* **ABOUT THIS EXERCISE**: The word "formation" appears in some lines of the records below; state how many lines, and nothing else.

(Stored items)

Computed values

Within harmonic transition-state theory on RPBE//rev-vdW-DF2, the reaction acac* + H2O* → Hacac* + OH* on Rh(211) (Hacac: acetylacetone (enol), acac: acetylacetonate) is found to have a log10 of the forward rate constant in site⁻¹ s⁻¹ at 200 °C and unit coverages of 10.2, a log10 of the forward rate constant in site⁻¹ s⁻¹ at 300 °C and unit coverages of 10.4, a log10 of the forward rate constant in site⁻¹ s⁻¹ at 400 °C and unit coverages of 10.6 and a base-10 logarithm of the per-site reverse rate constant in s⁻¹ at 300 °C and unit coverages of 10.8.
the CH3 + O → CH2 + OH reaction with all species adsorbed on Ru(10-11) was studied in harmonic transition-state theory on rev-vdW-DF2 (remark: this method missed its lab check on barriers), where its log10 of the forward rate constant in site⁻¹ s⁻¹ at 200 °C and unit coverages equals -0.3, its log10 of the forward rate constant in site⁻¹ s⁻¹ at 300 °C and unit coverages equals 2.0, its log10 of the forward rate constant in site⁻¹ s⁻¹ at 400 °C and unit coverages equals 3.6 and its base-10 logarithm of the per-site reverse rate constant in s⁻¹ at 300 °C and unit coverages equals 4.6.
loss of one Cl atom from adsorbed SiBrCl2 to the surface, forming SiBrCl* and Cl*, on Si-terminated Mo3Si(110) was studied in harmonic transition-state theory on rev-vdW-DF2 (remark: this method missed its lab check on barriers), where its log₁₀ of the forward rate constant k_f (s⁻¹) at 200 °C equals 9.5, its log₁₀ of the forward rate constant k_f (s⁻¹) at 300 °C equals 10.1, its log₁₀ of the forward rate constant k_f (s⁻¹) at 400 °C equals 10.5 and its base-10 logarithm of the per-site reverse rate constant in s⁻¹ at 300 °C and unit coverages equals 10.8.
Within harmonic transition-state theory on r2SCAN+rVV10//rev-vdW-DF2, the H-elimination step cyclo[CH2CH2CH2CH2CH2CH]* → cyclo[CH2CH2CH2CH2CHCH]* + H* on a TiN(100) slab with N/Ti termination (remark: the same calculation in rev-vdW-DF2 missed its lab check on barriers) is found to have a log₁₀ of the forward rate constant k_f (s⁻¹) at 200 °C of 1.3, a log₁₀ of the forward rate constant k_f (s⁻¹) at 300 °C of 3.4, a log₁₀ of the forward rate constant k_f (s⁻¹) at 400 °C of 4.9 and a base-10 logarithm of the per-site reverse rate constant in s⁻¹ at 300 °C and unit coverages of 7.5.
the reaction CH3CHC(O)CCHC* → CH2CHC(O)CCHC* + H* on Mo(110) was studied in harmonic transition-state theory on optB88-vdW//rev-vdW-DF2 (remark: the same calculation in rev-vdW-DF2 missed its lab check on barriers), where its log₁₀ of the forward rate constant k_f (s⁻¹) at 200 °C equals 9.4, its log₁₀ of the forward rate constant k_f (s⁻¹) at 300 °C equals 10.0, its log₁₀ of the forward rate constant k_f (s⁻¹) at 400 °C equals 10.4 and its base-10 logarithm of the per-site reverse rate constant in s⁻¹ at 300 °C and unit coverages equals 5.3.
Within harmonic transition-state theory on RPBE//rev-vdW-DF2, the decomposition of chemisorbed or physisorbed AlCl3F to surface-bound AlCl3 and F on Al/Ir-terminated IrAl(110) (remark: a lower path, on which other bonds change too, may exist; only an estimate, as no saddle converged) is found to have a log₁₀ of the forward rate constant k_f (s⁻¹) at 200 °C of 0.7, a log₁₀ of the forward rate constant k_f (s⁻¹) at 300 °C of 2.8, a log₁₀ of the forward rate constant k_f (s⁻¹) at 400 °C of 4.3 and a base-10 logarithm of the per-site reverse rate constant in s⁻¹ at 300 °C and unit coverages of 3.8.
Within harmonic transition-state theory on rev-vdW-DF2, loss of one I atom from adsorbed AlBrI3 to the surface, forming AlBrI2* and I*, on Al-terminated Al3Ta(110) (remark: this method missed its lab check on barriers; a bond is so stretched that an adsorbate may be little more than its pieces; an earlier saddle may be higher) is found to have a log₁₀ of the forward rate constant k_f (s⁻¹) at 200 °C of 11.5, a log₁₀ of the forward rate constant k_f (s⁻¹) at 300 °C of 11.6 and a log₁₀ of the forward rate constant k_f (s⁻¹) at 400 °C of 11.7.
Within harmonic transition-state theory on RPBE//rev-vdW-DF2, the reaction SiOH* → OH* + Si* on Si-terminated tetragonal WSi2(112) (remark: no saddle, as the path falls straight to the products) is found to have a log₁₀ of the forward rate constant k_f (s⁻¹) at 200 °C of 9.0, a log₁₀ of the forward rate constant k_f (s⁻¹) at 300 °C of 9.6, a log₁₀ of the forward rate constant k_f (s⁻¹) at 400 °C of 10.0 and a base-10 logarithm of the per-site reverse rate constant in s⁻¹ at 300 °C and unit coverages of 4.1.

{"formula": "O6Ti2Zr", "sg": "C2", "xc": "GGA-PBE", "heat of formation [eV per atom]": -3.05}
{"formula": "lead metaantimonate (PbSb2O6)", "sg": "P-31m", "case": "at a pressure of 1.5 GPa", "xc": "revPBE", "cell volume per atom [Å³/atom]": 15.2, "experiment": "PbSb2O6 (P-31m) at ambient pressure: volume 14.54 Å³/atom (diffraction)"}
{"formula": "Fe5Pt2Ni3", "sg": "P2/m", "case": "at 4 GPa", "xc": "GGA-PBEsol", "cell length a [Å]": 6.224, "unit-cell edge length b [Å]": 2.572, "unit cell dimension c [Å]": 7.593, "ρ [g/cc]": 11.99, "average nearest-neighbor distance ⟨d_NN⟩ [Å]": 2.469, "shortest Fe nearest-neighbour distance [Å]": 2.436}
{"formula": "GeSi2O6", "sg": "C222", "case": "-1% biaxial strain in the (001) plane", "xc": "PET-OMat-S (machine-learned potential)", "strain energy per atom [meV per atom]": 1.072, "direction-averaged in-plane stress σ_ip (positive for tension) [GPa]": -1.137}
{"formula": "theta-Al2Cu", "sg": "I4/mcm", "xc": "SevenNet-0 (machine-learned potential)", "cell volume per atom [Å³/atom]": 14.8, "experiment": "volume 14.96 Å³/atom (diffraction)"}
{"formula": "ideal beta-cristobalite GeO2", "sg": "Fd-3m", "xc": "revPBE", "cell volume per atom [Å³/atom]": 21.4, "experiment": "GeO2 (P42/mnm): volume 9.23 Å³/atom (diffraction)"}
{"formula": "AsCa3NbO7", "sg": "I4mm", "xc": "BLYP", "computed energy band gap [eV]": 0.00}
{"formula": "AlInGa2As4", "sg": "P-4m2", "xc": "HSE06@PBE", "computed energy band gap [eV]": 1.09}
{"formula": "L12 PdCu3", "sg": "Pm-3m", "case": "+2% biaxial strain in the (001) plane", "xc": "DFT-LDA", "cell volume per atom [Å³/atom]": 11.9, "experiment": "unstrained PdCu3 (Pm-3m): volume 12.56 Å³/atom (diffraction)"}
{"formula": "SiGe", "sg": "P1", "case": "at 2.5 GPa", "xc": "GGA-PBE", "cell volume per atom [Å³/atom]": 19.2}
{"formula": "CuAu-ordered silver indium selenide", "xc": "SevenNet-l3i5 (machine-learned potential)", "remark": "without LO-TO splitting", "highest Γ-point phonon frequency [cm^-1]": 186, "experiment": "AgInSe2 (I-42d): highest zone-centre phonon 219 cm⁻¹ (single crystal, polarised far-infrared reflectivity at room temperature)"}
{"formula": "AuY", "sg": "Pm-3m", "case": "in the unit cell of YCu", "xc": "BLYP", "electronic density of states near the Fermi level (within about 0.2 eV) [states/eV per atom]": 0.595, "average electron speed at the Fermi level [10⁵ m/s]": 6.242}
{"formula": "IrO4Rh", "sg": "Pmn21", "case": "uniaxially strained by +2.25% along [100]", "xc": "r2SCAN meta-GGA", "computed energy band gap [eV]": 0.00}
{"formula": "Ta3TiSi8", "sg": "C222", "xc": "LAK", "electronic density of states near the Fermi level (within about 0.4 eV) [states/eV per atom]": 0.271}
{"formula": "SnZrNb2S8", "sg": "P3m1", "xc": "r2SCAN+D3(BJ)-ATM", "electronic density of states near the Fermi level (within about 0.4 eV) [states/eV per atom]": 0.345}
{"formula": "SiGa", "sg": "I-4m2", "xc": "SCAN", "electronic density of states near the Fermi level (within about 0.2 eV) [states/eV per atom]": 0.401, "average electron speed at the Fermi level [10⁵ m/s]": 12.19}
{"formula": "O6SnSr2Zr", "sg": "C2/m", "xc": "r2SCAN+rVV10", "remark": "doubtful", "directionally averaged hole effective mass (harmonic mean) [m_e]": 2.071}
{"formula": "CoNi2Si6", "sg": "P-3m1", "case": "+1.5% biaxial strain in the (0001) plane", "xc": "GGA-PBE", "remark": "doubtful", "strain energy per atom [meV per atom]": 6.145}
{"formula": "F3HgMg", "sg": "Pm-3m", "xc": "r2SCAN meta-GGA", "heat of formation [eV per atom]": -2.65}
{"formula": "Ba2O6ScTa", "sg": "Pmm2", "case": "uniaxially strained by -3% along [100]", "xc": "B3LYP", "computed direct band gap [eV]": 3.519, "experiment": "unstrained Ba2O6ScTa (Fm-3m): band gap 4.66 eV (powder, diffuse reflectance)"}
{"formula": "Ga2STe", "sg": "R-3m", "xc": "GGA-PBEsol", "ρ [g/cc]": 5.965, "average nearest-neighbor distance ⟨d_NN⟩ [Å]": 2.706, "cell length a [Å]": 3.891, "unit cell dimension c [Å]": 19.05, "mean distance between the gallium site and the 6 closest atoms [Å]": 2.754}
{"formula": "PZT 50/50 (Pb2ZrTiO6)", "sg": "Pmm2", "case": "uniaxially strained by -3% along [010]", "xc": "GGA-PBEsol", "strain energy per atom [meV per atom]": 6.450, "stress along the uniaxial loading direction (positive for tension) [GPa]": -4.724}
{"formula": "HgMgS6Zn4", "sg": "R3m", "xc": "r2SCAN meta-GGA", "computed direct band gap [eV]": 1.579}
{"formula": "C6Mo3VW2", "sg": "P3m1", "xc": "MACE-MPA-0 (machine-learned potential)", "lowest ω_opt(Γ) (< 0 if imaginary) [cm^-1]": 63.12}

* **FINISHED TASK**: 2